SOURCE EXTRACT –
This is the mail archive of the
libc-alpha@sourceware.org
mailing list for the glibc project.
Re: [PATCH][BZ #20973] Robust mutexes: Fix lost wake-up.
On 12/19/2016 02:47 PM, Florian Weimer wrote:
> On 12/16/2016 11:13 PM, Torvald Riegel wrote:
>> On Fri, 2016-12-16 at 15:11 +0100, Florian Weimer wrote:
>>> On 12/15/2016 11:29 PM, Torvald Riegel wrote:
>>>> diff --git a/nptl/pthread_mutex_lock.c
>>>> b/nptl/pthread_mutex_lock.c index bdfa529..01ac75e 100644 ---
>>>> a/nptl/pthread_mutex_lock.c +++ b/nptl/pthread_mutex_lock.c @@
>>>> -182,6 +182,11 @@ __pthread_mutex_lock_full (pthread_mutex_t
>>>> *mutex) &mutex->__data.__list.__next);
>>>>
>>>> oldval = mutex->__data.__lock; + /* This is set to
>>>> FUTEX_WAITERS iff we might have shared the
>>>
>>> “iff” doesn't seem to be correct here because it's not an exact
>>> equivalence, “if” is sufficient.
>>
>> No, I think the iff is correct. We do only set it if we may have
>> shared the flag.
>
> Then please change it to “This is set to FUTEX_WAITERS iff we have
> shared” (i.e. drop the “might”). Based on the source code, I'm still
> not sure if this is an exact equivalence.
OK. I agree I'm also not sure it's an exact equivalence, I'd also probably
say "This _will_ be set to..." since technically we share FUTEX_WAITERS in
the inner __lll_robust_lock_wait before we come back and set assume_other_futex_waiters.
> The part which confuses me is the unconditional assignment
> assume_other_futex_waiters = FUTEX_WAITERS further below.
It _must_ be assigned unconditionally exactly because of the problem
outlined in this issue (and expanded in my review). Because the value
of FUTEX_WAITERS is shared, and because of the recovery semantics of
the mutex, there is a path through __lll_robust_lock_wait which needs
to avoid the loss of FUTEX_WAITERS (and the required wakeup which happens
on unlock).

WHAT YOU SHOULD DO – According to the glibc mailing list message, which word does Florian Weimer ask to have dropped from the comment about FUTEX_WAITERS?

INFORMATION PROVIDED –
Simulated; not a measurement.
{"material": "amorphous SiO₂/largely crystalline HfO₂ with an oxide layer of 75% Tm and 25% In", "family": "dipole layers between amorphous silica and largely crystalline hafnia", "design": {"dopant": "Tm", "codopant": "In", "share": 25}, "added_cations_1e14_per_cm2": {"In": 1.81, "Tm": 5.44}, "method": "Learned potentials made this structure. NEP89 quenched the two films, and PET-MAD relaxed them, and then, with every mass set to 25 u, melted the middle of the stack at 5000 K, held it at 3200 K for 4.5 ps, cooled it to 1400 K in 9 ps and then to 100 K, and relaxed it. r²SCAN in our DFT code at 500 eV (PAW, Γ point, dipole correction) then relaxed it for up to 12 steps, towards 0.12 eV/Å. Atoms tagged 0 stayed where the potentials put them, and those tagged 2 moved as one body. The undoped stacks' and crystalline oxides' values were calculated beforehand in our DFT code, with the same PAW files. A threshold shift is the vacuum step of a blank, which is the same stack with a layer of HfO₂, less this stack's. The learned potential is poor for open 4f shells, so it melted Lu in place of Tm, and only the DFT relaxation tells the two apart. There Tm is trivalent, with its 4f electrons held in the core, so their levels are left out of the gap.", "check_against_measurements": "This method missed its check: for six elements, differences between mean shifts were 0.32 V off, where 0.25 was allowed and predicting no change gives 0.44. That supports a large change's direction, and not its size. The other quantities are unchecked. No measured shift was compared for In. No measured shift was compared for Tm.", "limits": "There is no silicon channel, gate metal or fixed charge, and the layer was put at the interface by hand. The potentials have no explicit long-range electrostatics. PET-MAD's energies favour large dipoles more than r²SCAN's do, so it probably exaggerates differences between layers. The slab's free faces can set its gap. The melt's height is fixed by an assumed volume for each oxide, which the added thickness mostly repeats.", "note": "This is one small glass. Its step scatters from glass to glass by 0.6 to 1.2 V, depending on the layer, so only the mean of many is a prediction. A state's shares are as our DFT code divides it among the atoms, and another division would give other shares.", "caution": "Some of these results are doubtful; see the notes after them.", "zero_of_the_shifts": "The blank only adds HfO₂ to HfO₂, which should shift nothing, yet its vacuum step lies 0.26 ± 0.05 V from that of the stack with no layer, for an unknown cause. So the zero of these shifts is unsure by about that much, and those from the blank were mostly more negative than the measured ones. This layer's mean shift is negative from the blank and positive from the stack with no layer, so the calculation doesn't show which way it moves a threshold.", "threshold_shift_of_all_cells_V": {"mean": -0.171, "standard_error": 0.075, "cells": 128, "mean_from_the_stack_with_no_layer": 0.094}, "r2SCAN": {"vacuum_step_hafnia_less_silica_eV": -0.994, "slab_gap_eV": 3.813, "highest_filled_state_shares": {"Si": 0.01, "O": 0.95, "Hf": 0.01, "Tm": 0.03, "In": 0.0}, "lowest_empty_state_shares": {"Si": 0.05, "O": 0.57, "Hf": 0.06, "Tm": 0.03, "In": 0.29}, "threshold_shift_V": -0.546, "largest_force_left_eV_per_angstrom": 0.114, "dopants": {"In": {"effective_coordination_number": 4.43, "oxygen_bond_angstrom": 2.116, "share_of_its_oxygens_on_Si": 0.8, "share_of_its_oxygens_on_Hf": 0.4}, "Tm": {"effective_coordination_number": 5.46, "oxygen_bond_angstrom": 2.243, "share_of_its_oxygens_on_Si": 0.48, "share_of_its_oxygens_on_Hf": 0.68}}, "Si_O_Si_bridges": 39, "oxygens_on_one_Si": 18, "O_O_bonds": 0}, "structure_from_the_learned_potentials": {"cell_angstrom": [10.5, 10.5, 30.0], "elements": "Si O Si O O O O Si Si Si O Si Si O O O O O Si O O O Si Si O O Si O O Si Si O Si O O O O O Si O O Si O O O O O Si Si O O O O Si Si O O O O O O Si Si O O O O Si O Si O O O Hf Hf O Hf Hf O Hf Hf O O O O O O O O O Hf Hf Hf O O O O O O O Hf Hf Hf Hf O O O O Hf O O O Hf O O Hf O O O O O Hf O O O O O Hf O O O O Hf O Hf Hf Hf Hf O O O O O Hf O O Tm O O O Tm O Tm O Tm O In O Tm Tm In O O O", "tags": "11111001000011011001110101010110000100111000010100101100000111001011101122211121121121111122211112121112121211111212221211212212111211111211122111111111111111111111", "positions_angstrom": [[6.502, 6.786, 10.041], [9.754, 0.564, 13.179], [2.934, 5.594, 12.77], [4.008, 1.408, 12.654], [6.972, 0.312, 9.743], [4.228, 0.771, 6.344], [3.615, 0.023, 8.698], [0.047, 5.141, 9.96], [8.544, 1.323, 6.46], [1.654, 8.799, 6.964], [7.317, 7.693, 6.441], [6.32, 3.353, 6.496], [7.913, 4.191, 11.023], [6.927, 3.051, 10.476], [10.498, 6.438, 8.885], [7.215, 5.734, 11.124], [9.124, 4.311, 9.954], [3.289, 8.769, 6.795], [4.272, 9.977, 7.313], [6.838, 8.271, 10.562], [5.154, 8.516, 13.644], [8.861, 4.63, 15.206], [1.027, 1.058, 6.175], [5.655, 2.954, 9.496], [3.034, 5.487, 8.361], [4.565, 1.973, 10.119], [7.544, 6.204, 7.084], [4.462, 1.281, 15.302], [8.376, 9.32, 8.324], [3.849, 0.908, 11.085], [1.329, 7.278, 14.621], [3.107, 3.1, 7.47], [0.102, 6.146, 7.305], [7.594, 2.522, 5.911], [7.888, 10.376, 6.044], [9.548, 8.638, 12.103], [9.104, 5.886, 6.777], [1.35, 9.315, 8.506], [3.186, 0.772, 16.173], [9.457, 0.208, 10.532], [0.142, 5.697, 11.461], [2.081, 4.222, 8.005], [1.308, 1.248, 7.781], [0.946, 4.78, 6.998], [2.177, 1.953, 5.397], [2.172, 4.302, 13.438], [8.712, 1.345, 8.104], [6.44, 9.807, 10.885], [7.343, 9.203, 7.044], [6.665, 4.953, 6.503], [3.202, 9.718, 16.457], [1.139, 9.95, 5.917], [4.861, 10.072, 11.172], [3.897, 5.579, 9.752], [8.544, 0.18, 9.228], [5.803, 9.532, 7.436], [6.145, 2.661, 7.974], [0.892, 7.412, 6.656], [7.179, 6.339, 8.662], [0.986, 8.775, 14.97], [1.196, 4.06, 9.409], [9.085, 10.146, 12.077], [2.012, 0.276, 8.892], [4.918, 3.121, 5.659], [3.046, 5.535, 11.138], [10.025, 1.533, 5.815], [2.282, 0.703, 10.5], [7.417, 10.401, 16.028], [4.965, 4.394, 9.607], [3.613, 2.255, 6.17], [4.888, 6.857, 9.882], [8.764, 9.494, 15.882], [2.042, 9.698, 22.754], [9.048, 8.026, 23.884], [0.308, 5.59, 22.276], [5.02, 4.77, 17.771], [9.035, 2.677, 21.661], [7.911, 3.107, 14.42], [9.057, 4.6, 22.782], [1.88, 2.888, 17.783], [5.489, 8.008, 20.257], [7.298, 6.781, 24.012], [7.636, 6.973, 13.82], [7.263, 1.105, 21.466], [5.546, 1.634, 23.459], [3.065, 3.758, 16.172], [7.242, 9.027, 20.272], [1.703, 6.196, 15.83], [0.292, 3.855, 17.063], [5.58, 1.801, 19.603], [3.789, 0.298, 23.291], [7.29, 0.298, 23.303], [5.545, 8.034, 23.878], [3.832, 6.431, 20.426], [2.041, 1.927, 19.711], [2.324, 4.575, 18.647], [3.812, 9.031, 20.661], [3.8, 9.22, 24.594], [10.372, 6.518, 14.28], [9.048, 1.63, 23.474], [6.881, 5.704, 18.059], [3.236, 5.639, 17.255], [3.637, 0.378, 19.614], [3.808, 5.593, 22.274], [3.812, 3.668, 21.263], [2.047, 1.634, 23.456], [7.28, 6.257, 20.239], [2.037, 7.127, 22.078], [0.242, 0.461, 19.522], [3.808, 1.158, 21.466], [8.897, 1.717, 19.619], [5.243, 9.862, 18.766], [2.048, 2.749, 21.668], [5.558, 4.607, 22.771], [3.549, 1.476, 17.662], [0.287, 0.296, 23.302], [5.539, 7.126, 22.072], [3.798, 6.779, 24.015], [8.268, 3.803, 12.547], [0.294, 9.216, 24.603], [7.383, 3.761, 17.802], [7.138, 0.437, 19.493], [7.288, 9.219, 24.603], [0.338, 6.783, 20.255], [2.057, 4.604, 22.773], [0.298, 6.775, 24.021], [7.31, 3.658, 21.237], [7.313, 5.59, 22.274], [0.268, 3.708, 21.195], [4.322, 6.95, 15.909], [9.285, 2.047, 15.452], [5.547, 9.699, 22.742], [4.636, 8.52, 17.11], [1.865, 9.747, 19.444], [5.681, 6.81, 14.371], [8.972, 7.597, 19.888], [5.555, 2.698, 21.645], [2.044, 8.03, 23.883], [7.393, 0.873, 17.398], [6.019, 3.439, 15.053], [0.246, 1.147, 21.474], [9.051, 7.123, 22.076], [9.042, 9.694, 22.757], [2.263, 7.706, 20.042], [4.48, 5.388, 13.39], [9.549, 9.42, 19.319], [9.134, 2.616, 17.501], [6.164, 9.364, 16.108], [0.37, 1.301, 17.76], [2.317, 6.99, 13.337], [8.715, 7.123, 15.734], [6.807, 6.369, 16.152], [3.946, 3.198, 14.233], [2.967, 7.482, 18.157], [0.529, 4.472, 15.073], [1.845, 1.391, 15.539], [5.391, 0.002, 13.784], [7.355, 10.221, 12.191], [5.544, 2.815, 17.194], [0.023, 0.185, 15.079], [9.181, 6.722, 12.473], [7.082, 0.87, 14.73], [8.686, 6.814, 18.02], [5.645, 7.305, 18.421]]}, "structure_after_r2SCAN": {"cell_angstrom": [10.5, 10.5, 30.0], "elements": "Si O Si O O O O Si Si Si O Si Si O O O O O Si O O O Si Si O O Si O O Si Si O Si O O O O O Si O O Si O O O O O Si Si O O O O Si Si O O O O O O Si Si O O O O Si O Si O O O Hf Hf O Hf Hf O Hf Hf O O O O O O O O O Hf Hf Hf O O O O O O O Hf Hf Hf Hf O O O O Hf O O O Hf O O Hf O O O O O Hf O O O O O Hf O O O O Hf O Hf Hf Hf Hf O O O O O Hf O O Tm O O O Tm O Tm O Tm O In O Tm Tm In O O O", "tags": "11111001000011011001110101010110000100111000010100101100000111001011101122211121121121111122211112121112121211111212221211212212111211111211122111111111111111111111", "positions_angstrom": [[6.488, 6.799, 10.026], [9.912, 0.41, 13.133], [2.864, 5.684, 12.71], [3.949, 1.458, 12.61], [6.987, 0.319, 9.756], [4.228, 0.771, 6.344], [3.615, 0.023, 8.698], [0.036, 5.113, 9.924], [8.544, 1.323, 6.46], [1.654, 8.799, 6.964], [7.317, 7.693, 6.441], [6.32, 3.353, 6.496], [7.92, 4.199, 10.942], [6.905, 3.052, 10.475], [10.498, 6.438, 8.885], [7.196, 5.725, 11.087], [9.094, 4.314, 9.838], [3.289, 8.769, 6.795], [4.272, 9.977, 7.313], [6.83, 8.272, 10.547], [5.153, 8.534, 13.521], [8.712, 4.567, 15.176], [1.027, 1.058, 6.175], [5.634, 2.968, 9.488], [3.034, 5.487, 8.361], [4.543, 1.974, 10.074], [7.544, 6.204, 7.084], [4.486, 1.423, 15.214], [8.376, 9.32, 8.324], [3.84, 0.921, 11.06], [1.201, 7.213, 14.574], [3.107, 3.1, 7.47], [0.102, 6.146, 7.305], [7.594, 2.522, 5.911], [7.888, 10.376, 6.044], [9.676, 8.572, 11.848], [9.104, 5.886, 6.777], [1.35, 9.315, 8.506], [3.145, 0.896, 15.951], [9.519, 0.249, 10.48], [0.11, 5.629, 11.431], [2.081, 4.222, 8.005], [1.308, 1.248, 7.781], [0.946, 4.78, 6.998], [2.177, 1.953, 5.397], [2.12, 4.37, 13.343], [8.712, 1.345, 8.104], [6.493, 9.812, 10.914], [7.343, 9.203, 7.044], [6.665, 4.953, 6.503], [3.099, 9.811, 15.98], [1.139, 9.95, 5.917], [4.917, 10.132, 11.21], [3.883, 5.608, 9.744], [8.544, 0.18, 9.228], [5.803, 9.532, 7.436], [6.145, 2.661, 7.974], [0.892, 7.412, 6.656], [7.179, 6.339, 8.662], [0.645, 8.619, 15.074], [1.194, 4.036, 9.394], [9.202, 10.077, 11.994], [2.012, 0.276, 8.892], [4.918, 3.121, 5.659], [2.97, 5.631, 11.078], [10.025, 1.533, 5.815], [2.274, 0.702, 10.489], [7.322, 10.585, 15.853], [4.944, 4.407, 9.641], [3.613, 2.255, 6.17], [4.88, 6.879, 9.852], [8.654, 9.672, 15.771], [1.936, 9.903, 22.511], [8.942, 8.232, 23.642], [0.203, 5.795, 22.033], [4.985, 4.987, 17.708], [8.935, 2.88, 21.417], [7.8, 3.122, 14.252], [8.951, 4.806, 22.539], [1.847, 3.004, 17.586], [5.369, 8.196, 20.0], [7.193, 6.987, 23.769], [7.64, 7.079, 13.687], [7.17, 1.314, 21.226], [5.44, 1.84, 23.216], [3.253, 3.802, 16.161], [7.114, 9.226, 20.076], [1.658, 6.105, 15.696], [0.277, 3.935, 16.853], [5.475, 1.977, 19.36], [3.683, 0.504, 23.048], [7.184, 0.504, 23.06], [5.439, 8.24, 23.635], [3.723, 6.617, 20.169], [1.912, 2.087, 19.489], [2.233, 4.696, 18.472], [3.684, 9.208, 20.465], [3.694, 9.426, 24.352], [10.284, 6.427, 14.166], [8.943, 1.836, 23.232], [6.84, 5.889, 17.874], [3.195, 5.767, 17.136], [3.517, 0.509, 19.424], [3.703, 5.798, 22.032], [3.706, 3.871, 21.028], [1.942, 1.84, 23.214], [7.191, 6.468, 20.009], [1.931, 7.333, 21.835], [0.123, 0.656, 19.28], [3.704, 1.37, 21.234], [8.83, 1.947, 19.38], [5.108, 10.008, 18.552], [1.939, 2.953, 21.437], [5.453, 4.812, 22.528], [3.398, 1.466, 17.488], [0.182, 0.502, 23.059], [5.433, 7.332, 21.829], [3.692, 6.985, 23.772], [8.343, 3.839, 12.452], [0.188, 9.422, 24.36], [7.291, 3.938, 17.677], [7.064, 0.619, 19.28], [7.182, 9.425, 24.36], [0.23, 7.005, 20.029], [1.952, 4.81, 22.53], [0.193, 6.981, 23.778], [7.204, 3.867, 21.0], [7.208, 5.796, 22.031], [0.165, 3.92, 20.958], [4.285, 7.03, 15.745], [9.301, 2.115, 15.21], [5.441, 9.905, 22.5], [4.505, 8.654, 16.867], [1.72, 9.904, 19.231], [5.694, 6.837, 14.241], [8.859, 7.822, 19.678], [5.448, 2.903, 21.404], [1.938, 8.235, 23.64], [7.303, 1.076, 17.191], [5.954, 3.589, 14.89], [0.141, 1.354, 21.24], [8.945, 7.329, 21.834], [8.936, 9.899, 22.514], [2.141, 7.899, 19.806], [4.417, 5.464, 13.282], [9.364, 9.673, 19.113], [9.036, 2.821, 17.238], [6.037, 9.587, 15.898], [0.272, 1.366, 17.458], [2.218, 7.071, 13.285], [8.751, 7.399, 15.59], [6.816, 6.579, 15.99], [3.902, 3.281, 14.114], [2.878, 7.679, 17.919], [0.342, 4.379, 14.828], [1.862, 1.628, 15.3], [5.288, 0.025, 13.748], [7.492, 10.155, 12.164], [5.41, 3.013, 17.088], [0.037, 0.264, 15.11], [9.142, 6.727, 12.349], [7.034, 1.013, 14.519], [8.645, 7.043, 17.834], [5.588, 7.508, 18.172]]}, "notes_on_the_results": {"known_limit": "Where our DFT code holds a lanthanide's 4f shell in the core, it uses pslibrary's PAW files with an added f projector. That projector was set by agreement with VASP, so a repeat in VASP isn't wholly independent. "}, "run_times": ["melt and quench of 2 cells with the learned potential PET-MAD, 64 runs (164 atoms): 2,062 to 6,628 s each on 4 vCPUs (AMD EPYC, Intel Xeon).", "r²SCAN relaxation in our DFT code, 128 runs (164 atoms): 166 to 1,168 s each on 16 vCPUs (AMD EPYC, Intel Xeon).", "HSE06 single point in our DFT code, 4 runs (164 atoms): 522 to 1,091 s each on 16 vCPUs (AMD EPYC, Intel Xeon)."]}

PROBLEM SOLUTION – "might"